Why, though, did Letterman fill this studio with a diaspora audience, the kind that cheer uproariously at the word ‘Punjab’, and squeal every time Hassan Minhaj (on another Netflix show, Patriot Act) says “auntie"? For the first episode of Letterman’s series, the audience didn’t know who the guest would be, and someone guessed Bill Clinton before Barack Obama showed up, flashing that rockstar smile to arena-filling applause. In Shah Rukh’s case, the dimple-worshippers seemed exclusively desi.
The actor was, inevitably, brilliant. Shah Rukh Khan is our wittiest leading man, glib and silvertongued, and provided hits. My picks would be Khan explaining how Michael J Fox influenced him (“his use of space and the ease of his acting"), how his mother passed away the day after he showed her an episode of a TV series he had acted in (“so no amount of criticism of my work makes me feel bad anymore"), and, finally, his priceless answer to Letterman’s question about how India feels about the current US President, one I won’t repeat here because it’s worth the price of admission, so to speak.
There was, alas, no question about Khan’s feelings towards India’s own government, though Letterman — who wondered which country India fought for Freedom (“The British? Okay") and muddled the name of the only Shah Rukh movie he mentioned (“DDJL?") — may genuinely not know what’s going on. After all, he bumped into a man called Owen on the streets of Mumbai, and eagerly bought him a mythological Laxmi painting. Okay then. No attempt was made to dig into Khan’s performances, persona, process, artistic intent. Letterman was content to bask in the actor’s magnetism, let the crowd applaud Khan’s dimples, and call the actor “so darned cute."
In 2015, Letterman quit a 33-year hosting career. He had been a trailblazer, unafraid of overlong monologues or awkward silences, and now appeared wary of talkshow trends dictated by memes and celebrity games. After two years of beard-growing, came My Next Guest Needs No Introduction, a Netflix coup where the grand old host singled out guests for longer conversation, about more than vacation anecdotes. First was former President Barack Obama, “another man who had just left a long term job," as Letterman said.

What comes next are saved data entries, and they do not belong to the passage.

Relaxed surfaces of TiCV2 (P4/nmm)

Miller indices refer to the conventional cell with roughly a = 3.0 Å, c = 10.6 Å. A slab's termination, or an adsorbate's site, needn't be the most stable one. Unless it was free, the lattice is the bulk crystal's, which may come from another functional.

A (001) slab (4 C, 4 Ti and 8 V atoms), relaxed in r2SCAN with the first 4 atoms held:
16
Lattice="4.3134 0 0 0 4.3267 0 0 0 23.1895" pbc="T T F"
V 3.235 0 10.24
V 1.078 2.163 10.24
V 1.078 0 11.662
V 3.235 2.163 11.662
V 3.235 0 7.361
V 1.078 2.163 7.361
V 1.078 0 8.786
V 3.235 2.163 8.786
C 1.078 0 13.654
Ti 3.235 0 13.713
Ti 1.078 2.163 13.713
C 3.235 2.163 13.654
Ti 1.078 0 15.762
Ti 3.235 2.163 15.762
C 3.235 0 15.858
C 1.078 2.163 15.858

A (110) slab (12 C, 12 Ti and 24 V atoms), relaxed in r2SCAN:
48
Lattice="4.3134 0 0 0 10.478 0 0 0 25.5167" pbc="T T F"
C 3.235 1.076 7.291
C 1.078 9.402 7.291
Ti 1.078 0.996 7.446
V 3.235 3.049 7.442
V 1.078 7.429 7.442
Ti 3.235 9.482 7.446
V 1.078 4.518 7.5
V 3.235 5.96 7.5
C 1.078 1.081 9.511
V 1.078 3.078 9.462
V 3.235 4.521 9.546
V 1.078 5.957 9.546
V 3.235 7.4 9.462
C 3.235 9.397 9.511
Ti 3.235 1.034 9.551
Ti 1.078 9.444 9.551
Ti 1.078 1.027 11.68
C 3.235 1.096 11.678
V 3.235 3.086 11.684
V 1.078 4.492 11.686
V 3.235 5.986 11.686
V 1.078 7.392 11.684
C 1.078 9.382 11.678
Ti 3.235 9.451 11.68
Ti 3.235 1.027 13.836
C 1.078 1.096 13.838
V 1.078 3.086 13.833
V 3.235 4.493 13.831
V 1.078 5.985 13.831
V 3.235 7.392 13.833
C 3.235 9.382 13.838
Ti 1.078 9.451 13.836
Ti 1.078 1.034 15.966
C 3.235 1.081 16.005
V 1.078 4.521 15.971
V 3.235 5.957 15.971
C 1.078 9.397 16.005
Ti 3.235 9.444 15.966
V 3.235 3.078 16.055
V 1.078 7.4 16.055
V 3.235 4.518 18.016
V 1.078 5.96 18.016
Ti 3.235 0.996 18.07
V 1.078 3.049 18.075
V 3.235 7.429 18.075
Ti 1.078 9.482 18.07
C 1.078 1.076 18.225
C 3.235 9.402 18.225

A (111) slab (20 C, 20 Ti and 40 V atoms), relaxed in r2SCAN:
80
Lattice="4.3134 0 0 0 21.398 0 0 0 25.59" pbc="T T F"
V 1.078 3.964 7.599
V 3.235 5.445 7.794
V 1.078 6.817 8.013
V 3.235 17.47 8.145
C 1.078 8.785 8.259
C 3.235 19.432 8.313
Ti 3.235 8.833 8.427
Ti 1.078 19.506 8.494
C 3.235 10.914 8.68
C 1.078 0.168 8.755
Ti 1.078 10.786 8.817
Ti 3.235 0.064 8.883
V 3.235 12.84 9.21
V 1.078 2.048 9.251
V 3.235 3.538 9.445
V 1.078 14.352 9.516
V 1.078 4.955 9.793
V 3.235 15.647 9.929
V 3.235 6.385 10.019
V 1.078 17.078 9.993
C 3.235 8.34 10.428
Ti 1.078 8.383 10.476
C 1.078 19.018 10.493
Ti 3.235 19.046 10.525
Ti 3.235 10.41 10.881
C 1.078 10.47 10.853
C 3.235 21.138 10.924
Ti 1.078 21.069 10.956
V 1.078 12.445 11.212
V 3.235 1.702 11.279
V 1.078 3.093 11.596
V 3.235 13.788 11.585
V 3.235 4.551 11.905
V 1.078 15.248 11.892
V 1.078 5.933 12.135
V 3.235 16.621 12.216
C 1.078 7.892 12.545
Ti 3.235 7.955 12.557
Ti 1.078 18.624 12.626
C 3.235 18.567 12.608
Ti 1.078 9.973 12.964
C 3.235 10.031 12.983
Ti 3.235 20.643 13.032
C 1.078 20.705 13.044
V 3.235 11.976 13.377
V 1.078 1.267 13.453
V 3.235 2.648 13.682
V 1.078 13.35 13.7
V 1.078 4.107 13.991
V 3.235 14.809 14.008
V 3.235 5.497 14.309
V 1.078 16.153 14.38
Ti 1.078 7.528 14.633
C 3.235 7.459 14.665
C 1.078 18.129 14.738
Ti 3.235 18.188 14.71
C 1.078 9.579 15.097
Ti 3.235 9.551 15.065
Ti 1.078 20.216 15.114
C 3.235 20.258 15.161
V 3.235 0.815 15.57
V 1.078 11.519 15.599
V 3.235 12.95 15.664
V 1.078 2.245 15.796
V 3.235 3.662 16.144
V 1.078 14.246 16.076
V 1.078 5.151 16.337
V 3.235 15.759 16.381
Ti 3.235 7.134 16.706
C 1.078 7.03 16.834
Ti 1.078 17.813 16.774
C 3.235 17.686 16.911
Ti 1.078 9.09 17.096
Ti 3.235 19.767 17.163
C 3.235 9.162 17.277
C 1.078 19.814 17.33
V 3.235 11.124 17.446
V 1.078 0.384 17.576
V 3.235 1.755 17.795
V 1.078 3.237 17.988

A (112) slab (12 C, 12 Ti and 24 V atoms), relaxed in r2SCAN:
48
Lattice="4.3134 0 0 0 11.3362 0 0 0 27.0514" pbc="T T F"
V 3.235 6.775 7.553
C 3.235 8.69 8.066
V 1.078 3.527 8.335
Ti 1.078 8.733 8.253
C 1.078 10.707 8.895
V 3.235 4.765 9.021
Ti 3.235 10.571 9.002
V 1.078 6.069 9.279
V 1.078 1.162 9.676
C 1.078 7.881 10.127
V 3.235 2.533 10.241
Ti 3.235 7.888 10.165
V 1.078 3.882 10.777
C 3.235 9.868 10.941
Ti 1.078 9.808 10.964
V 3.235 5.182 11.392
V 3.235 0.388 11.671
C 3.235 7.032 12.113
Ti 1.078 7.088 12.144
V 1.078 1.68 12.212
V 3.235 3.046 12.83
Ti 3.235 8.985 12.926
C 1.078 9.054 12.948
V 1.078 4.344 13.333
V 1.078 10.897 13.719
C 1.078 6.187 14.103
Ti 3.235 6.256 14.125
V 3.235 0.86 14.222
V 1.078 2.225 14.839
Ti 1.078 8.154 14.908
C 3.235 8.209 14.938
V 3.235 3.517 15.38
V 3.235 10.059 15.659
Ti 1.078 5.433 16.087
C 3.235 5.373 16.11
V 1.078 0.023 16.273
V 3.235 1.372 16.81
C 1.078 7.36 16.924
Ti 3.235 7.354 16.886
V 1.078 2.743 17.375
V 1.078 9.172 17.771
Ti 3.235 4.67 18.049
V 3.235 10.476 18.03
C 1.078 4.534 18.156
V 1.078 0.377 18.717
Ti 1.078 6.508 18.798
C 3.235 6.551 18.985
V 3.235 8.466 19.498

Ni 0.762 2.154 8.508
Ni 8.3 4.709 8.508
Ni 5.604 7.264 8.508
Ni 2.907 9.819 8.508
Ni 9.268 0.329 9.154
Ni 6.571 2.884 9.154
Ni 3.874 5.439 9.154
Ni 1.178 7.994 9.154
Si 4.981 1.213 9.338
Si 9.821 6.305 9.284
Si 2.295 3.768 9.351
Si 7.139 8.889 9.363
Si 3.389 7.602 9.734
Si 0.672 10.177 9.729
Si 8.774 2.47 9.758
Si 6.035 5.067 9.759
Ni 7.617 6.713 9.935
Ni 4.954 9.261 9.948
Ni 2.783 1.602 9.977
Ni 0.093 4.124 9.958
Ni 1.933 5.911 10.546
Ni 7.304 0.825 10.628
Ni 4.476 3.499 10.571
Ni 9.296 8.638 10.589
Ni 7.838 4.24 10.961
Ni 2.512 9.387 11.009
Ni 0.311 1.617 11.167
Ni 5.067 6.754 11.166
Ni 9.514 5.982 11.512
Si 0.886 7.665 11.521
Ni 4.715 0.923 11.595
Ni 2.013 3.548 11.625
Ni 6.912 8.566 11.667
Si 6.255 2.58 11.759
Si 9.076 0.076 12.141
Si 7.371 6.392 12.239
Si 4.652 8.923 12.229
Si 2.478 1.353 12.286
Si -0.147 3.874 12.302
Si 3.531 5.158 12.289
Ni 8.437 2.299 12.457
Ni 5.837 4.733 12.469
Ni 2.966 7.411 12.514
Ni 0.533 9.728 12.511
Ni 4.042 2.902 12.963
Ni 1.234 5.669 12.952
Ni 9.089 7.878 13.037
Ni 6.646 0.289 13.063
P 1.064 7.789 13.826
P 7.083 3.457 13.88
P 7.561 9.17 13.93
P 5.52 1.835 14.164

A slab (Ni48P4Si24), relaxed in rev-vdW-DF2 with the first 32 atoms held:
76
Lattice="10.2355 0 0 -0.551 10.2207 0 0 0 22.5" pbc="T T F"
Ni 0.311 1.679 6
Ni 7.85 4.234 6
Ni 5.154 6.789 6
Ni 2.457 9.344 6
Ni 4.737 0.949 6.646
Ni 2.041 3.504 6.646
Ni 9.58 6.059 6.646
Ni 6.883 8.614 6.646
Si 9.008 0.055 6.872
Si 6.311 2.61 6.872
Si 3.615 5.165 6.872
Si 0.918 7.72 6.872
Si 2.542 1.332 7.232
Si -0.155 3.887 7.232
Si 7.384 6.443 7.232
Si 4.687 8.998 7.232
Ni 8.507 2.226 7.459
Ni 5.81 4.782 7.459
Ni 3.114 7.337 7.459
Ni 0.417 9.892 7.459
Ni 6.777 0.401 8.104
Ni 4.081 2.956 8.104
Ni 1.384 5.511 8.104
Ni 8.923 8.067 8.104
Relaxed structures: InGa3TeSe3

In InGa3TeSe3, one Ga atom in 12 (next to 1 Ga, 2 Se and 1 Te) was replaced by Al or Zn. All runs used one cell of 32 atoms, in which the atoms and the lattice relaxed.

InGa3TeSe3 (P1), relaxed in r2SCAN+D3(BJ):
32
Lattice="-8.4586 5.8293 0.0794 -7.6183 -1.9456 -6.6124 -0.8435 -7.7742 6.6906" pbc="T T T"
Se -10.113 -0.002 -5.823
Se -13.892 1.94 -5.206
Ga -9.439 -3.89 -3.43
Ga -9.438 -0.002 -3.429
In -6.887 -3.888 -3.115
In -6.886 -0.001 -3.114
Se -10.63 -1.945 -2.429
Se -10.63 1.942 -2.429
Te -5.483 -1.944 -1.728
Te -13.943 -0.002 -1.649
Ga -1.225 -0.001 -0.169
Ga -9.686 -5.833 -0.09
Ga -9.686 -1.946 -0.09
Ga -9.685 1.941 -0.089
Ga -7.238 -5.833 0.221
Ga -7.238 -1.946 0.221
Ga -7.237 1.942 0.222
Ga -15.698 -3.891 0.3
Se -2.495 -1.944 0.789
Se -10.956 -3.889 0.868
Se -10.955 -0.002 0.868
Se -6.276 -7.777 1.405
Se -6.275 -3.889 1.406
Se -6.274 -0.002 1.406
Ga -10.281 -3.889 3.261
Ga -10.28 -0.002 3.262
In -7.729 -3.887 3.577
In -7.728 0 3.577
Se -3.013 -3.887 4.183
Se -11.472 -1.945 4.262
Te -6.326 -5.831 4.963
Te -6.325 -1.944 4.963

InGa3TeSe3 (P1), relaxed in rVV10:
32
Lattice="-8.3628 5.9745 0.1112 -7.5084 -1.9939 -6.7538 -0.8583 -7.9689 6.8651" pbc="T T T"
Se -10.066 -0.001 -5.935
Se -13.628 1.988 -5.287
Ga -9.354 -3.986 -3.492
Ga -9.353 -0.002 -3.492
In -6.75 -3.986 -3.18
In -6.749 -0.001 -3.18
Se -10.567 -1.993 -2.46
Se -10.566 1.991 -2.46
Te -5.352 -1.994 -1.746
Te -13.715 -0.004 -1.635
Ga -1.258 0 -0.161
Ga -9.623 -5.979 -0.05
Ga -9.623 -1.995 -0.05
Ga -9.622 1.99 -0.05
Ga -7.122 -5.979 0.264
Ga -7.122 -1.995 0.264
Ga -7.121 1.989 0.264
Ga -15.486 -3.989 0.375
Se -2.559 -1.992 0.818
Se -10.923 -3.986 0.93
Se -10.922 -0.002 0.93
Se -6.123 -7.971 1.467
Se -6.122 -3.987 1.467
Se -6.121 -0.003 1.467
Ga -10.21 -3.987 3.373
Ga -10.209 -0.002 3.373
In -7.606 -3.986 3.685
In -7.605 -0.002 3.685
Se -3.059 -3.984 4.294
Se -11.423 -1.994 4.405
Te -6.209 -5.978 5.119
Te -6.208 -1.994 5.119

InGa3TeSe3 (P1), relaxed in r2SCAN+D3(BJ)+SOC:
32
Lattice="-8.4555 5.8317 0.0771 -7.6154 -1.9436 -6.6144 -0.84 -7.7754 6.6916" pbc="T T T"
Se -10.11 0.001 -5.826
Se -13.886 1.944 -5.209
Ga -9.435 -3.887 -3.433
Ga -9.435 0.001 -3.433
In -6.883 -3.888 -3.114
In -6.883 0 -3.114
Se -10.627 -1.943 -2.432
Se -10.627 1.945 -2.432
Te -5.477 -1.944 -1.729
Te -13.933 0 -1.652
Ga -1.226 0 -0.17
Ga -9.681 -5.831 -0.093
Ga -9.681 -1.944 -0.093
Ga -9.681 1.944 -0.093
Ga -7.233 -5.832 0.221
Ga -7.233 -1.945 0.221
Ga -7.233 1.943 0.221
Ga -15.689 -3.888 0.298
Se -2.495 -1.944 0.788
Se -10.95 -3.887 0.866
Se -10.95 0.001 0.866
Se -6.27 -7.776 1.405
Se -6.27 -3.888 1.405
Se -6.27 0 1.405
Ga -10.275 -3.887 3.259
Ga -10.275 0.001 3.259
In -7.723 -3.888 3.577
In -7.723 0 3.577
Se -3.011 -3.887 4.183
Se -11.467 -1.943 4.26
Te -6.317 -5.831 4.963
Te -6.317 -1.944 4.963

InGa3TeSe3 (P1), relaxed in HSE06+D3(BJ):
32
Lattice="-8.1815 5.7749 0.0978 -7.354 -1.928 -6.5397 -0.8313 -7.7022 6.6362" pbc="T T T"
Se -9.857 -0.002 -5.755
Se -13.327 1.921 -5.123
Ga -9.16 -3.854 -3.388
Ga -9.159 -0.003 -3.388
In -6.619 -3.853 -3.085
In -6.618 -0.001 -3.084
Se -10.345 -1.928 -2.39
Se -10.344 1.923 -2.39
Te -5.232 -1.927 -1.698
Te -13.415 -0.004 -1.6
Ga -1.228 0 -0.16
Ga -9.412 -5.779 -0.063
Ga -9.411 -1.928 -0.063
Ga -9.41 1.923 -0.062
Ga -6.966 -5.779 0.248
Ga -6.965 -1.927 0.249
Ga -6.964 1.924 0.249
Ga -15.149 -3.855 0.346
Se -2.504 -1.926 0.784
Se -10.688 -3.853 0.881
Se -10.687 -0.002 0.882
Se -5.976 -7.705 1.416
Se -5.975 -3.853 1.416
Se -5.974 -0.002 1.417
Ga -9.989 -3.854 3.249
Ga -9.988 -0.003 3.249
In -7.449 -3.852 3.552
In -7.448 -0.001 3.553
Se -2.992 -3.851 4.149
Se -11.174 -1.928 4.247
Te -6.063 -5.778 4.939
Te -6.062 -1.927 4.939

Al substituting for Ga (next to 1 Ga, 2 Se and 1 Te) in InGa3TeSe3 (P1), 1 in 12, relaxed in r2SCAN+D3(BJ):
32
Lattice="-8.4682 5.8298 0.0773 -7.6276 -1.9445 -6.6097 -0.8425 -7.7741 6.6867" pbc="T T T"
Se -10.129 -0.008 -5.829
Se -13.899 1.929 -5.197
Ga -9.461 -3.89 -3.444
Ga -9.458 0.003 -3.444
In -6.91 -3.882 -3.107
In -6.906 -0.006 -3.107
Se -10.642 -1.941 -2.435
Se -10.643 1.945 -2.431
Te -5.491 -1.945 -1.725
Te -13.967 0 -1.654
Ga -1.164 0 -0.169
Ga -9.708 -5.842 -0.089
Ga -9.698 -1.943 -0.098
Ga -9.708 1.951 -0.088
Ga -7.258 -5.826 0.212
Ga -7.252 -1.945 0.221
Ga -7.257 1.934 0.212
Al -15.6 -3.89 0.334
Se -2.502 -1.936 0.781
Se -10.965 -3.887 0.863
Se -10.968 -0.001 0.862
Se -6.271 -7.763 1.412
Se -6.295 -3.89 1.408
Se -6.293 -0.001 1.408
Ga -10.305 -3.876 3.261
Ga -10.304 -0.013 3.258
In -7.751 -3.886 3.581
In -7.751 -0.004 3.579
Se -3.014 -3.89 4.178
Se -11.496 -1.943 4.264
Te -6.302 -1.945 4.937
Te -6.339 -5.833 4.957

Al substituting for Ga (next to 1 Ga, 2 Se and 1 Te) in InGa3TeSe3 (P1), 1 in 12, relaxed in rVV10:
32
Lattice="-8.3821 5.9693 0.1124 -7.5243 -1.9916 -6.7449 -0.8608 -7.9614 6.8574" pbc="T T T"
Se -10.084 -0.011 -5.937
Se -13.66 1.986 -5.272
Ga -9.386 -3.985 -3.5
Ga -9.382 0.003 -3.501
In -6.784 -3.975 -3.164
In -6.779 -0.006 -3.165
Se -10.588 -1.988 -2.462
Se -10.591 1.991 -2.458
Te -5.365 -1.992 -1.736
Te -13.753 -0.001 -1.635
Ga -1.173 0 -0.157
Ga -9.643 -1.99 -0.055
Ga -9.657 -5.984 -0.047
Ga -9.656 1.998 -0.046
Ga -7.153 -5.966 0.251
Ga -7.143 -1.993 0.267
Ga -7.152 1.98 0.252
Al -15.402 -3.985 0.422
Se -2.561 -1.98 0.808
Se -10.943 -3.981 0.924
Se -10.946 -0.002 0.924
Se -6.136 -7.962 1.472
Se -6.149 -3.987 1.473
Se -6.146 0.002 1.472
Ga -10.248 -3.972 3.373
Ga -10.247 -0.013 3.371
In -7.644 -3.988 3.687
In -7.643 0.002 3.684
Se -3.071 -7.961 4.299
Se -3.067 -3.984 4.286
Te -6.227 -5.974 5.113
Te -6.217 -1.992 5.099

Al substituting for Ga (next to 1 Ga, 2 Se and 1 Te) in InGa3TeSe3 (P1), 1 in 12, relaxed in HSE06+D3(BJ):
32
Lattice="-8.2034 5.7735 0.0971 -7.3732 -1.9262 -6.5332 -0.8323 -7.6992 6.6295" pbc="T T T"
Se -9.884 -0.009 -5.758
Se -13.357 1.913 -5.111
Ga -9.192 -3.852 -3.397
Ga -9.187 0.002 -3.398
In -6.651 -3.844 -3.078
In -6.647 -0.006 -3.079
Se -10.368 -1.923 -2.393
Se -10.37 1.923 -2.389
Te -5.251 -1.927 -1.693
Te -13.46 0 -1.603
Ga -1.174 0 -0.159
Ga -9.443 -5.786 -0.061
Ga -9.434 -1.924 -0.068
Ga -9.443 1.933 -0.06
Ga -6.995 -5.771 0.24
Ga -6.99 -1.926 0.25
Ga -6.995 1.919 0.241
Al -15.088 -3.852 0.377
Se -2.512 -1.917 0.775
Se -10.708 -3.85 0.877
Se -10.711 -0.001 0.877
Se -5.983 -7.692 1.42
Se -6.007 -3.853 1.42
Se -6.005 0.001 1.42
Ga -10.026 -3.841 3.249
Ga -10.024 -0.013 3.247
In -7.485 -3.85 3.557
In -7.483 -0.003 3.556
Se -2.996 -3.853 4.143
Se -3.009 -7.699 4.152
Te -6.087 -5.777 4.931
Te -6.057 -1.926 4.916

Zn substituting for Ga (next to 1 Ga, 2 Se and 1 Te) in InGa3TeSe3 (P1), 1 in 12, relaxed in r2SCAN+D3(BJ):
32
Lattice="-8.3065 5.7791 0.1183 -7.4831 -1.9737 -6.6182 -0.8888 -7.7465 6.721" pbc="T T T"
Se -9.992 -0.027 -5.825
Se -13.578 1.82 -5.144
Ga -9.338 -3.916 -3.45
Ga -9.317 -0.019 -3.447
In -6.776 -3.922 -3.169
In -6.754 -0.023 -3.165
Se -10.482 -1.961 -2.416
Se -10.462 1.92 -2.396
Te -5.404 -1.982 -1.717
Te -13.728 -0.078 -1.58
Ga -1.128 0.003 -0.156
Ga -9.571 -1.965 -0.064
Ga -9.586 -5.86 -0.045
Ga -9.553 1.927 -0.034
Ga -7.136 -5.871 0.285
Ga -7.127 -1.974 0.258
Ga -7.102 1.923 0.296
Zn -15.387 -3.946 0.399
Se -2.528 -1.93 0.789
Se -10.839 -3.899 0.898
Se -10.823 -0.024 0.903
Se -6.181 -3.91 1.443
Se -6.161 -0.05 1.447
Se -6.145 -7.754 1.459
Ga -10.191 -3.878 3.302
Ga -10.172 -0.053 3.306
In -7.629 -3.867 3.619
In -7.611 -0.073 3.624
Se -3.012 -3.878 4.213
Se -11.371 -1.961 4.318
Te -6.279 -5.849 5.032
Te -6.193 -1.979 5.023

Zn substituting for Ga (next to 1 Ga, 2 Se and 1 Te) in InGa3TeSe3 (P1), 1 in 12, relaxed in rVV10:
32
Lattice="-8.2458 5.9285 0.1384 -7.4149 -2.0252 -6.7705 -0.8959 -7.9462 6.892" pbc="T T T"
Se -9.982 -0.027 -5.948
Se -13.394 1.864 -5.244
Ga -9.299 -4.018 -3.525
Ga -9.278 -0.016 -3.52
In -6.683 -4.022 -3.238
In -6.661 -0.024 -3.235
Se -10.46 -2.012 -2.458
Se -10.442 1.97 -2.435
Te -5.305 -2.032 -1.753
Te -13.572 -0.08 -1.597
Ga -1.128 0.004 -0.143
Ga -9.557 -6.012 -0.017
Ga -9.54 -2.015 -0.04
Ga -9.524 1.978 -0.006
Ga -7.052 -6.024 0.311
Ga -7.042 -2.026 0.285
Ga -7.018 1.972 0.322
Zn -15.213 -4.049 0.456
Se -2.587 -1.981 0.818
Se -10.838 -3.998 0.943
Se -10.822 -0.026 0.948
Se -6.028 -7.952 1.509
Se -6.064 -4.013 1.489
Se -6.044 -0.051 1.493
Ga -10.16 -3.977 3.401
Ga -10.141 -0.055 3.404
In -7.544 -3.975 3.712
In -7.526 -0.069 3.717
Se -3.105 -7.94 4.31
Se -3.058 -3.979 4.324
Te -6.187 -6 5.168
Te -6.114 -2.03 5.154

Zn substituting for Ga (next to 1 Ga, 2 Se and 1 Te) in InGa3TeSe3 (P1), 1 in 12, relaxed in r2SCAN+D3(BJ)+SOC:
32
Lattice="-8.3079 5.7864 0.1155 -7.4853 -1.9744 -6.6125 -0.8852 -7.7539 6.7123" pbc="T T T"
Se -9.996 -0.026 -5.822
Se -13.578 1.825 -5.145
Ga -9.338 -3.918 -3.449
Ga -9.318 -0.017 -3.446
In -6.777 -3.924 -3.165
In -6.756 -0.023 -3.162
Se -10.483 -1.961 -2.417
Se -10.463 1.923 -2.396
Te -5.403 -1.982 -1.72
Te -13.729 -0.074 -1.587
Ga -1.128 0.003 -0.157
Ga -9.572 -1.965 -0.067
Ga -9.586 -5.864 -0.048
Ga -9.554 1.931 -0.036
Ga -7.137 -5.874 0.283
Ga -7.129 -1.974 0.256
Ga -7.104 1.926 0.296
Zn -15.389 -3.947 0.396
Se -2.529 -1.932 0.786
Se -10.838 -3.901 0.893
Se -10.823 -0.023 0.899
Se -6.181 -3.912 1.438
Se -6.162 -0.048 1.443
Se -6.141 -7.759 1.452
Ga -10.189 -3.879 3.296
Ga -10.17 -0.052 3.3
In -7.628 -3.869 3.618
In -7.61 -0.073 3.622
Se -3.01 -3.881 4.206
Se -11.371 -1.961 4.309
Te -6.276 -5.854 5.02
Te -6.188 -1.98 5.013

With guests as far ranging as Malala Yousafzai and Kanye West, the show is intriguing — partly because Letterman asks truly basic questions. This can be both excellent (like Jay-Z’s unabashed glee at Letterman knowing nothing about crack cocaine) and awkward (like Malala, not knowing what to politely say after the host wondered whether Islamic countries would ever elect woman leaders after the assassination of Benazir Bhutto, even though there have been several.) The lack of homework from this befuddled gent is meant to be charming.
This episode is for Khan diehards to smile at, and for Letterman’s usual crowd to skip. (It is even packaged individually by Netflix, outside of Letterman’s series, titled simply My Next Guest, as if this time even Letterman is seeking an introduction.) Talking to Jay-Z, Letterman and the musician spoke nakedly about marital infidelity. With George Clooney, Letterman elicited warmth, and stories we’d never heard. It is profoundly disappointing to see him tackle Khan through such a superficial lens.
The problem may not be Letterman himself, but America’s unwillingness to engage with icons they do not already know. Shah Rukh Khan is quite a concept, and it is easy to picture Americans having trouble understanding — or introducing — a man who will not eat hot wings but instead cook for Dave, while thousands chant an actor’s name outside his house. Letterman was thunderstruck, while Khan would be well have been underwhelmed.
As a talker, Khan is always in form. He’s cleverly sly, quick to retort, simultaneously both pompous and self-effacing, and disarmingly candid, as seen in conversations with all manner of interviewers, from Simi Garewal to Rajat Sharma. For a big occasion, he deserves a questioner as fearless, as eager to push the envelope. Netflix got the right subject, but picked the wrong show. Bring on Zach Galifianakis. Shah Rukh Khan would slay Between Two Ferns.